For those of you who aren't able to make the three-and-a-half hour flight to Lollapalooza in Chicago next week, there's some good news: the show will be streamed live online. Just like Coachella, Lollapalooza is making the event available to those who can't attend, which is cool that you can see things happen in real time, like whatever surprise would be in store a la the Tupac hologram. The stream, presented by Dell and You Tube, allows fans to once again watch acts like Red Hot Chili Peppers, the Black Keys, Frank Ocean and more from their laptop, home or work (shhhh!) computer.
Yet this poses the question: does this widespread festival streaming take away from the concert going experience or festival culture in general? Some may say yes because although the event has been streaming in some way shape or form over the past few years, the technology has caught up to where fans don't have to leave their computers to see what's going down. This takes away from the mystique of actually being at the event, having it readily available to the masses. Isn't that what made Woodstock so legendary? If that was streamed or broadcasted, it wouldn't have had nearly the folklore that spread via word of mouth. And of course there's the fact that freeloaders like us (yeah, we'll be watching the shit outta this stream) will be able to enjoy all the highlights without paying over $300 ticket. Does that seem fair?
It's nice to see that the festival organizers understand the value of bringing the show, and subsequently the brand to a greater audience. Due to Lollapalooza's growing popularity (it expanded to include two weekends in Sao Paulo, Brazil this year), it's understandable that the organizers want to make it accessible to everyone. That's cool as well, just as long as both they and attendees understand that the old credo “what happens as the festival, stays at the festival” isn't going to fly anymore. For all the pomp and circumstance of a live stream, you could get caught doing something on camera that you wouldn't normally do at a traditional concert. So beware–these days, there's more than one way to end up as a GIF on an alt-weekly website.

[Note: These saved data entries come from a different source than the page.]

Calculations on MoO2Cl2 adsorbed on a full inhibitor layer of butanal (bound by butanal → C4H7O* + ½ H2; 5.9 per nm²) on bare Mo(110) (1.54 nm² cell) with r2SCAN+rVV10 (remark: not checked against measurements; it binds more strongly between the inhibitors; the adsorbed precursor is ionized, so this holds only at about one per cell) yield an adsorption energy for molecular (undissociated) adsorption, negative if favorable of -0.73 eV.
Calculations on a Si atom (bonded to 1 H at 1.48 Å, 1 O at 1.65 Å and 2 Si at 2.34 Å; 0.5 Å into the Si from the Si/SiO2 interface at the channel's upper face) in a stack of HfO2/SiO2 doped with La on (001)-oriented Si with HSE06 ΔSCF (remark: atoms' shifts narrowly missed their lab check; one small model of the interface; the frozen core made Si's shifts 12% too large in test molecules) yield a Si 2p core-electron binding energy shift (ΔCEBE), with the average inside the silicon set to zero of 1.11 eV.
With transition-state theory on HSE06-D3(BJ)//r2SCAN+rVV10, we obtain for the reaction O-MoCl4* + Si2H6 → O-MoHCl3* + SiH2(SiH3)Cl (ligand swap with a co-reactant; following O-H* + MoCl5 → O-MoCl4* + HCl; the grafted Mo is bonded to one O of the surface) on α-cristobalite SiO2(101) with 4.9 single Si-OH groups per nm² (A = 1.63 nm² per surface cell) (remark: not checked against measurements) a log10 of the reaction rate per free site in s⁻¹ from the gas at 1 Torr and 100 °C of -3.0, a log10 of the reaction rate per free site in s⁻¹ from the gas at 1 Torr and 200 °C of -2.1, a log10 of the reaction rate per free site in s⁻¹ from the gas at 1 Torr and 300 °C of -1.5, a log10 of the reaction rate per free site in s⁻¹ from the gas at 1 Torr and 400 °C of -1.0, a log10(k/s⁻¹) from the adsorbed state at 100 °C of 2.2 and a log10(k/s⁻¹) from the adsorbed state at 200 °C of 4.1.
With DD-RSH-CAM, we obtain for interstitial N in beta-Ga2O3 [C2/m] (remark: a lower state may be missing; a charge may not be stable; a further charge may be stable; the guest may have taken a host atom's site; this method missed its lab check) a lowest stable charge state q of -3 e.
With PBEsol on r2SCAN+rVV10 geometries, we obtain for paired Al_Hf and V_O at the 180° DW on (010) in o-HfO2 (Pca2_1) (no sign change of the tetragonal X2⁻ mode, polar layers in register, net charge +1, defect at fractional positions (0, 0, 0) and (-0.25, -0.25, 0.25) of the nonpolar parent, O site with CN = 3, wall area 53 Å² per defect, wall migration by the shift-inside path (O stays in its cation tetrahedron)) (remark: not checked against measurements) a domain-wall motion barrier without the defect, for the same wall area of 0.234 eV.
With HSE06-D3//r2SCAN+rVV10, we obtain for N adsorbed on Si(111):H, one H per top Si atom (coverage 0.87 per nm², reacted: NH (with H from the surface, on Si)) (remark: not checked against measurements; other products may be lower) an E_ads for reactive adsorption from the gas phase (negative if exothermic) of -4.16 eV.
With DD-PBE0, we obtain for O interstitial in amorphous Ga-Zn-O (Ga:Zn = 1:5) (at a site where it rests at charge 0 as a peroxide ion, with O bonded to Ga at 1.93 Å, Zn at 2.03 Å, Zn at 2.18 Å, and O bonded to Zn at 2.07 Å, Ga at 2.25 Å) (remark: a learned potential made the glass; not checked against measurements, and a related check on crystals missed; a single hole may be bound too weakly; one site in one model) a (0/−1) CTL below the CBM of 1.56 eV, a (−1/−2) CTL below the CBM of 1.81 eV, a (0/−1) CTL above the VBM of 2.03 eV and a (−1/−2) CTL above the VBM of 1.78 eV.
With HSE06 on r2SCAN geometries, we obtain for an O atom (neighbours Zn at 1.95 Å (which has 3 O), Zn at 2.15 Å (4 O), In at 2.18 Å (6 O), Zn at 2.20 Å (4 O); 2.6 Å from the defect) at an O vacancy holding one H (charge 0; as H on metal; the missing O was bonded to 2 In and 2 Zn; nearest metals Zn at 1.9 Å, Zn at 2.1 Å, In at 2.1 Å, In at 2.3 Å and In at 3.7 Å) in a-In–Ga–Zn–O with cation ratio In:Ga:Zn = 5:1:6 (remark: not checked against measurements; a learned potential made the glass; this form is never the stable one in HSE06) an A_iso(¹⁷O) of -23.7 MHz, a smallest-magnitude principal value of the ¹⁷O hyperfine tensor of -10.9 MHz, a ¹⁷O HFC tensor principal value of intermediate magnitude of -11.0 MHz and an oxygen-17 principal hyperfine parameter A of largest magnitude of -49.2 MHz.
With r2SCAN+rVV10, we obtain for the etch step (*N)2(*NH)Si(OH) + HF(g) + H2O(g) → (*N)2(*NH)SiF + H2O(g) + H2O(g) (HF replacing OH, with H2O as the proton's relay) on β-Si3N4(0001) with 6.0 NH2 and 6.0 NH per nm² (1.50 nm² cell) a ΔE_ZPE, adsorbed reactant to TS of -0.03 eV, a vibrational zero-point correction to the saddle-point energy relative to the infinitely separated reactants of 0.16 eV, a ΔZPE for co-adsorption of both molecules prior to reaction of 0.20 eV and a ΔE_ZPE (separated reactants → separated products) of 0.00 eV.
With RPBE at r2SCAN's lattice, we obtain for the Si_Hf–Ca_Hf center in monoclinic hafnia [P21/c] (charge -2, C1 symmetry, local vibrational mode: the 2nd highest of 2) (remark: its lab check passed, but had no case like this; the structure may be metastable in r2SCAN) a harm. freq. of 851 cm-1.
With ωB97M-V/C-PCM//B3LYP-D4, we obtain for the reaction of the F⁻ anion with SiH3–GeH3 (model compound for SiGe) that cleaves the Si–Ge linkage in water (3 additional explicit water molecules, 1 M etchant, associative mechanism) (remark: this method missed its lab check) a G(reactant complex) − G(separated reactants) at 25 °C of 43.9 kJ/mol, a ΔG‡(TS1) vs. separated reactants (Si–F formation, 25 °C) of 46.4 kJ/mol, a Gibbs free energy of the first intermediate (adduct) relative to the separated reactants at 25 °C of 35.7 kJ/mol, a G(INT2) − G(separated reactants) at 25 °C (bond broken, new group on the center) of 53.4 kJ/mol, a ΔG(INT3) vs. separated reactants (bond broken, new group on the center, 25 °C) of 45.4 kJ/mol and a TS4 Gibbs energy ΔG referenced to the separate reactants at 25 °C (transfer of hydrogen) of 59.9 kJ/mol.
Calculations on an In atom (bonded to 5 O at 2.10 to 2.14 Å) in a-In–Ga–Zn–O with cation ratio In:Ga:Zn = 5:1:3 (defect-free quenched configuration #3) with HSE06 on r2SCAN geometries (remark: such values missed their lab check, which had only other elements; a learned potential made the glass) yield a QCC C_Q for In-115 of 181 MHz.
Calculations on Ge2LaPd2 [I4/mmm] (relaxed using the r2SCAN functional) with HSE yield a ρλ along the a axis at constant λ of 15.8 ×10⁻¹⁶ Ω m², a c-axis ρ₀λ figure of merit in the constant-mean-free-path approximation of 8.55 ×10⁻¹⁶ Ω m² and a constant-mean-free-path ρλ (harmonic mean over the three principal axes) of 12.3 ×10⁻¹⁶ Ω m².
With r2SCAN-D4//ωB97X-D3(BJ), we obtain for the gas-phase DI channel e⁻ + InF2 → 2e⁻ + InF⁺ + F (remark: not checked against measurements) a thermodynamic energy threshold E_thr at 0 K of 12.64 eV.
With PBE0-D3(BJ)//ωB97X-D3(BJ), we obtain for gaseous SiH2Et (name: ethyldihydridosilicon) (remark: this method's mean absolute error is over its lab check's limit) an EA (adiabatic) of 1.10 eV.
Calculations on lutetium-doped wurtzite Al0.75Sc0.25N (12.5% of cation sites) (fully relaxed, single Al30Sc12Lu6N48 SQS, single domain) with HSE (remark: not checked against measurements) yield an elastic stiffness constant C11 of 291 GPa, an elastic stiffness constant C12 of 148 GPa, an elastic stiffness constant C13 of 131 GPa, an elastic stiffness constant C33 of 198 GPa and an elastic stiffness constant C44 of 102 GPa.
With r2SCAN molecular dynamics, we obtain for one impact of a neutral 14.3 eV Xe atom on pristine Pt(111) (impact at 45° to the surface normal on a slab at 0 K, incoming line at perpendicular distances of 1.72 and 1.99 Å from two uppermost Pt atoms, depth positive below the highest host atom and negative above) (remark: one trajectory, not a mean) a projectile depth at 80.5 fs of -1.87 Å, a projectile depth at 90.9 fs of -1.74 Å, a projectile depth at 127.8 fs of -1.84 Å, a projectile depth at 164.5 fs of -2.54 Å, a projectile depth at 218 fs of -3.68 Å and a projectile depth at 253.7 fs of -4.44 Å.
Calculations on a Zn atom (neighbours O at 1.92, 1.95, 1.99 and 2.04 Å; nearest metal Zn at 2.92 Å) in a-In–Ga–Zn–O with cation ratio In:Ga:Zn = 2:1:2 (defect-free quenched configuration #2) with r²SCAN (remark: not checked against measurements; a learned potential made the glass) yield an initial-state zinc 1s core-electron binding energy minus its mean value in the film without defects of -0.09 eV.
With r²SCAN, we obtain for a Zn atom (bonded to 4 O; 3.84 Å from the defect) at interstitial H (charge -1; as a hydroxyl; nearest metals Ga at 2.6 Å, In at 2.9 Å, In at 3.0 Å, Ga at 3.8 Å and Zn at 3.8 Å) in amorphous InGaZnO4 with a low mass density of 4.75 g cm⁻³ (remark: such values missed their lab check; a learned potential made the glass; metals trap two of the electrons, and in HSE06 such forms are almost never as stable as charge +1; the sign means little, as η is near 1) a ⁶⁷Zn quadrupole coupling constant (C_Q) of -19.2 MHz and an asymmetry parameter η of the electric field gradient tensor of 0.98.
Calculations on a Ga atom (neighbours O at 1.82, 1.85, 1.86 and 1.92 Å; nearest metal In at 3.01 Å; 4.53 Å from the defect) at an O vacancy (charge +1; the missing O was bonded to 2 In, 1 Ga and 1 Zn; nearest metals In at 2.0 Å, In at 2.0 Å, Ga at 2.2 Å, Zn at 2.5 Å and Zn at 3.6 Å) in amorphous In-Ga-Zn oxide (In:Ga:Zn = 1:3:2) with LAK on r2SCAN geometries (remark: not checked against measurements; a learned potential made the glass; the isotropic part lacks core polarization; this form is never the stable one in HSE06) yield an isotropic component of the ⁶⁹Ga hyperfine coupling tensor of 147 MHz, a gallium-69 principal hyperfine value of least magnitude of 140 MHz, a gallium-69 principal hyperfine parameter A of intermediate magnitude of 141 MHz and a largest-magnitude ⁶⁹Ga A-tensor principal component of 160 MHz.
With r²SCAN, we obtain for TaAs (tantalum arsenide) [I41md] (remark: not checked against measurements) a bulk ballistic conductance per unit area along [010] at 300 K of 0.0408 ×10¹⁵ S/m².
Calculations on an In atom (neighbours O at 2.09, 2.14, 2.24, 2.25, 2.37 and 2.39 Å; nearest metal Ga at 3.14 Å; 4.68 Å from the defect) at an O vacancy (charge +1; the missing O was bonded to 1 In, 2 Ga and 1 Zn; nearest metals Ga at 1.8 Å, In at 2.3 Å, Zn at 2.7 Å, Ga at 2.8 Å and Zn at 3.2 Å) in a-In–Ga–Zn–O with cation ratio In:Ga:Zn = 1:4:1 with r²SCAN (remark: a learned potential made the glass; this form is never the stable one in HSE06) yield a s-orbital spin population in the atom's PAW sphere of 0.003 electrons, a l = 1 projected spin population in the atom's PAW augmentation sphere of 0.000 electrons and a local d spin magnetization in the PAW sphere of 0.000 electrons.
With r2SCAN on r2SCAN+rVV10 geometries, we obtain for a substrate-free Hf0.5Zr0.5O2 film with a thickness of 5 cation layers, cut parallel to the (111) plane of the polar Pca21 crystal (polar axis along c, alternating Hf/Zr layers, 3 OH⁻ added to the positive face and 3 H⁺ to the negative face per 1×2 cell (91 Å²)) (remark: not checked against measurements; includes the effect of the field from its faces' net charge) a slab energy in excess of the bulk crystal and free H2O at 0 K, divided by the total area of both surfaces of 0.924 J/m², an E_rel w.r.t. monoclinic P21/c bulk and H2O(g) at 0 K of 316.3 meV per cation and an E_ads per charge pair put on the faces of the bare film by taking up H2O (negative if favourable) of -1.851 eV.
With r2SCAN+rVV10, we obtain for the 180° domain wall on (11-20) in R3c LiNb0.636Ta0.364O3 (the Y wall, one random arrangement of 220 sites) a mean Li bond length in the bulk-like region of a domain of 2.135 Å, a mean Nb bond length in the bulk-like region of a domain of 2.000 Å, a mean Ta bond length in the bulk-like region of a domain of 1.994 Å, an average bond length of Li at the domain wall of 2.151 Å, an average bond length of Nb at the domain wall of 1.990 Å and an average bond length of Ta at the domain wall of 1.986 Å.
Calculations on oxygen vacancy with incorporated hydrogen near the interface of amorphous SiO2 on amorphous InGaZnO4, model 2 (at a depth of 1.7 Å in amorphous SiO2 from interface 1) with HSE (remark: one site in one model; includes a wider rearrangement of the stack; the passivant doesn't stay bonded at the defect; binding against interstitial H probably comes from the glass's unlike sites, not an attraction; an unsure charge correction; not checked against measurements) yield a binding energy relative to interstitial H 5.0 Å into amorphous SiO2, bound positive, midgap Fermi level of amorphous InGaZnO4 of 1.54 eV.
With RPBE//rev-vdW-DF2, we obtain for the reaction Ru(dmbd)(CO)3* + O* → Ru(dmbd)(CO)2* + CO2* on Ru(0001) precovered with 7.5 O per nm² (1.59 nm² cell, dmbd: 2,3-dimethylbutadiene) (remark: an adsorbed state may be short-lived; the barrier may be too high, as the path starts above the reactants' lowest state; only an estimate, as no saddle converged) an Ea relative to separately adsorbed reactants of 2.54 eV.
With ωB97M-V//ωB97X-D3(BJ), we obtain for the gas-phase dissociative ionization e⁻ + AlH2(nPr) → AlH(nPr) + H⁺ + 2 e⁻ (remark: not checked against measurements) a thermodynamic energy threshold E_thr at 0 K of 17.10 eV.
With r²SCAN, we obtain for wurtzite AlN with B on 12.5% of the cation sites (stress-free, one quasi-random Al42B6N48 cell) (remark: the same calculation in r2SCAN+rVV10 missed its lab check) an ε∞ perpendicular to c of 4.29 and a high-frequency dielectric constant parallel to the c axis of 4.47.
Calculations on one Ru atom on free-standing graphene with a trivacancy (where it lands) with r2SCAN+rVV10 yield a Bader partial charge of ruthenium of 0.81 e, a site-projected moment of Ru (Hirshfeld scheme) of 0.00 Bohr magnetons, a total magnetic moment of 0 Bohr magnetons and a nearest-neighbour Ru–C distance of 2.01 Å.
With PBE0-D3(BJ)//ωB97X-D3(BJ), we obtain for the gas-phase dissociative electron attachment e⁻ + WO2(NEtMe)2 → WO(NEtMe)2 + O⁻ (remark: not checked against measurements) a thermodynamic energy threshold E_thr at 0 K of 5.78 eV.
With transition-state theory on RPBE with PBEsol's prefactor, we obtain for Zr(0001) with a single Zr adatom (remark: the same calculation in r2SCAN+rVV10 missed its lab check on barriers; the slab's magnetism may be an artefact; only a scale, as the barrier is under 3 kT) a surface-diffusion hop rate per path, lowest-barrier direction, 25 °C of 4.7e+11 s⁻¹, a surface-diffusion hop rate per path, lowest-barrier direction, 100 °C of 5.8e+11 s⁻¹, a surface-diffusion hop rate per path, lowest-barrier direction, 250 °C of 7.5e+11 s⁻¹ and a surface-diffusion hop rate per path, lowest-barrier direction, 400 °C of 8.6e+11 s⁻¹.
With ωB97M-V//ωB97X-D3(BJ), we obtain for the gas-phase dissociation LuMe2⁺ → LuMe + CH3⁺ (remark: not checked against measurements) a dissociation energy D_0 of 5.87 eV.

Live streaming isn't the worst thing in the world, after all this is 2012 and festival needs to expand in order to survive. In addition to Lollapalooza, Dell and You Tube have done this for New Orleans Jazz & Heritage Festival and Bonnaroo, and will be streaming Austin City Limits in October. Ticketholders just have to understand that if they're going to be attending shows that are live streaming, be careful that they don't do something they'd regret on camera. Though they should also still remember that being a live spectator of a festival and being a part of one are definitely two different things.